I guess it could still apply for those who cannot decide what party they are in and list themselves as undecided.
—"They sent donations to Nader in *2004*, and, quite frankly, wasted their money, as Nader did much worse than he did in 2001."—-
Could the two factors have been related?
"I just don’t know why you’d need a two-year-old to demonstrate how people don’t make rational decisions."
*That* people don’t make rational decisions is obvious. I think *how* they (we) are irrational, though, is quite interesting.
"They are inferior, at least in terms of attracting votes."
That’s not the definition of inferior used in this post. As far as the decoy effect goes, inferior means "worse with respect to measures A and B", not "less popular".
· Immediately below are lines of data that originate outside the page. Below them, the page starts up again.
LaOBr(001) (matlockite type)/TiAl(101) interface
functional: ML-r2SCAN+rVV10 with HSE06 band edges
electron barrier: 1.2 eV

O8 Sr6 Zr1 (Fm-3m), substitutional Co impurity at the Zr site
functional: ML-r2SCAN with HSE06 band edges
remark: further charges may be stable
transition level above valence band (+1/0): 1.3 eV

Y<sub>0.5</sub>Bi<sub>0.5</sub>InO<sub>3</sub>/KTaO<sub>3</sub> heterostructure, strained to SrTiO<sub>3</sub> (001)
functional: an ML model of a dielectric-dependent hybrid+SOC
remark: this method failed a lab check
electron barrier from the first layer into the second: -1.4 eV

Cs2 Cu9 O8 Tl2 (P6<sub>3</sub>/m)
functional: ML-r2SCAN+U+rVV10
predicted band gap: 0.5 eV

β-Al<sub>0.5</sub>In<sub>0.25</sub>Ga<sub>1.25</sub>O<sub>3</sub>/β-Al<sub>1.25</sub>In<sub>0.25</sub>Ga<sub>0.5</sub>O<sub>3</sub> heterostructure, strained to β-Al<sub>1.25</sub>In<sub>0.25</sub>Ga<sub>0.5</sub>O<sub>3</sub> (−201)
functional: an ML model of a dielectric-dependent hybrid+SOC
remark: this method failed a lab check
hole barrier from the first layer into the second: 0.3 eV

CaZn3As3 (P63mc), (0001) surface
functional: ML-r2SCAN+rVV10
surface energy: 0.6 J/m2

Co(0001)–1L Bi<sub>2</sub>Te<sub>3</sub> interface
functional: ML-r2SCAN+rVV10
unrelaxed work of separation: 1.4 J/m²

Nb7 S8 (11-20) surface (P3m1)
functional: ML-RPBE
adsorption energy of O by RPBE: -1.8 eV

ordered MgTe<sub>0.5</sub>Se<sub>0.5</sub> (11-23) surface (R3m), from the bulk band edges
functional: ML-HSE06 hybrid DFT
ionization potential: 6.3 eV

a-Si₀.₇₃Mg₀.₁₈B₀.₀₉O₀.₇₁N₀.₇₁
functional: ML-r2SCAN+rVV10
remark: a learned potential made the glass
density: 2.7 g/cm³

selenium in titanium at 600 K
functional: ML-r2SCAN meta-GGA
free energy of segregation to grain boundaries: -0.6 eV

Ag3 As1 Lu1 Mn1 Pd7 (P-31c)
functional: ML-r2SCAN meta-GGA
bulk modulus: 134 GPa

# Approximate values from a learned model for known or invented materials

At the ML-r2SCAN+rVV10 level, NbBO4(110) [I41/amd] covered by tungsten diselenide (0001) [P63/mmc] (remark: this method failed a lab check) shows an interfacial work of separation of 0.3 J m⁻².
At the ML-HSE06 on a learned potential's paths level, S vacancy diffusion in digallium trisulfide [Pnma, #62] (ion charge: -2, path: the easiest) shows a diffusion barrier of 1.1 eV.
At the ML-r²SCAN level, the gold tin antimonide Au4SnSb3 [Imm2, #44] shows a free-carrier plasma frequency of 6.4 eV.
According to ML-HSE, a (311)-oriented surface of potassium tetrathioantimonate [P2/c, #13] (from the bulk band edges) has an ionization potential (IP) of 5.2 eV.
At the ML-r2SCAN with HSE06 band edges level, a Cl substitutional on S (Cl_S) in magnesium molybdenum sulfide MgMo3S4 [P-1, #2] (Δμ at the growth limit of lowest defect ΔHf) (remark: further charges may be stable) shows a formation energy (EF = Eg/2) of 1.1 eV.
At the ML-r2SCAN+rVV10 level, ruthenium(0001) [P63/mmc] covered by RbSmSe2(10-14) [R-3m] (remark: this method failed a lab check) shows an interfacial work of separation of 1.6 J m⁻².
According to ML-r²SCAN, Ta0.65Zr0.35O2.33 glass (remark: a learned potential made the glass) has a static k value of 20.
According to ML-r²SCAN, the sodium lanthanum aluminum boride NaLaAl15B [Pmmn, #59] has a free-carrier plasma frequency of 4.5 eV.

Let’s say, for the sake of argument, that you are a pretty liberal voter. Then two measures of a candidate’s worth might be liberalness (the more liberal, the better) and popularity (all things equal, you’d rather vote for a candidate who has a chance of winning). Nader was more liberal, but far less popular. Better at one measure, but worse at another. He wasn’t a strictly inferior alternative, and so whatever effect he had wasn’t the decoy effect.
> They sent donations to Nader in *2004*, and, quite frankly, wasted their money, as Nader did much worse than he did in 2001.
Did they? They drew votes from lurch, improving junior’s shot at the white house, and it worked.
"James, you do understand that’s not the only, or necessarily even primary, reason for the EC, don’t you? It’s there to force candidates to not ignore lightly-populated states. That’s why proposals to abolish the EC are so wrong-headed: they will allow candidates to focus on a dozen or so major metropolitan areas and ignore the entire rest of the country."
Instead, they ignore the states where they can’t possibly win and the states where they can’t possibly lose, and concentrate on the states that are "up in the air" and on the states with the most votes.
If the electoral votes were split according to the split of the popular vote in the state, as some states do, then this would be valid.
When the EC was set up in the 1700s, there was no national communications system. The candidates didn’t have the exposure they have now. Traveling across the country took a long time. The candidates couldn’t hope to visit every area of the country, so the average person would have no idea who they were voting for. Instead, they had this system where they voted for someone local whom they "trusted" to go look at the candidates and vote for the best person.
Okay, this is getting too far off topic, I’ll stop now.
A related phenom is giving people three buying choices: more than with one or two options, more people will choose one thing of the three to buy and the average spent per-person goes up
One of the things a teacher in some study-hall type class said on the topic of how to take multiple-choice tests was that if there are a pair of opposite answers, one of them is more likely to be correct than any of the other available answers.
This is just an example of the failure of Independence of Irrelevant Alternatives in Arrow’s theorem. If there is no perfect choice system, then there’s no surprise that the human brain doesn’t have one.
@Richard: Actually, since Arrow’s Theorem only applies in elections (i.e. two or more voters), the fact that the brain fails IIA says a lot about the physical process by which the brain internally works: the brain must have subcomponents, and the final outcome is determined by a vote.
Of course, neurologists already had a fairly good idea that that’s what’s going on under the hood. But it’s interesting to see independent confirmation of that.